## [Exercise goal]
The following data has a line with "Calculations on MgTiGe2O7" and a line with "Calculations on Fr4AuBr3". Write out exactly those lines and all the lines between them.

Data excerpts START

With TM, we obtain for Ba3InO (Pm-3m, No. 221) an average volume per atom of 32.5 Å³ per atom.
Calculations on LaY3Ag4O4 (I4mm) (+1% biaxial strain in the (100) plane) with MACE-MPA-0 (machine-learned potential) yield an average volume per atom of 19.7 Å³ per atom.
With DFT (PBEsol), we obtain for LaTaN2O (Fmmm) (+1.5% biaxial strain in the (001) plane) an average volume per atom of 13.2 Å³ per atom.
With DFT-LDA, we obtain for ZrIn3 (I4/mmm, No. 139) an average volume per atom of 20.9 Å³ per atom.
With vdW-DF3-opt2, we obtain for TiAu6Al6 (Immm) an average volume per atom of 17.6 Å³ per atom.
Calculations on Zr2Co2Sn (P4/mbm, No. 127) (ε_[001] = +1.5%, uniaxial) with MACE-MPA-0 (machine-learned potential) yield an average volume per atom of 16.9 Å³ per atom.
With DFT (PBEsol), we obtain for Tl2CdPbS4 (P4/nbm) an average volume per atom of 24.8 Å³ per atom.
Calculations on triclinic tetrathiafulvalene (C6H4S4) (at 0.5 GPa) with rVV10 yield an average volume per atom of 13.7 Å³ per atom. Measurements on C6H4S4 (P-1) at ambient pressure find a volume of 14.46 Å³/atom (100 K, diffraction).
With DFT (PBEsol), we obtain for La3Cu2Sn4 (C2/m, No. 12) an average volume per atom of 25.6 Å³ per atom.
Calculations on MgTiGe2O7 (C2, No. 5) with HSE06 hybrid DFT yield an average volume per atom of 11.6 Å³ per atom.
Calculations on Fr4AuBr3 (Cmmm, No. 65) with r2SCAN meta-GGA yield an average volume per atom of 51.5 Å³ per atom.
With DFT (PBEsol), we obtain for CuAl3P2S2 (P-4m2, No. 115) an average volume per atom of 19.3 Å³ per atom.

Data excerpts END

## [Exercise response]
Calculations on MgTiGe2O7 (C2, No. 5) with HSE06 hybrid DFT yield an average volume per atom of 11.6 Å³ per atom.
Calculations on Fr4AuBr3 (Cmmm, No. 65) with r2SCAN meta-GGA yield an average volume per atom of 51.5 Å³ per atom.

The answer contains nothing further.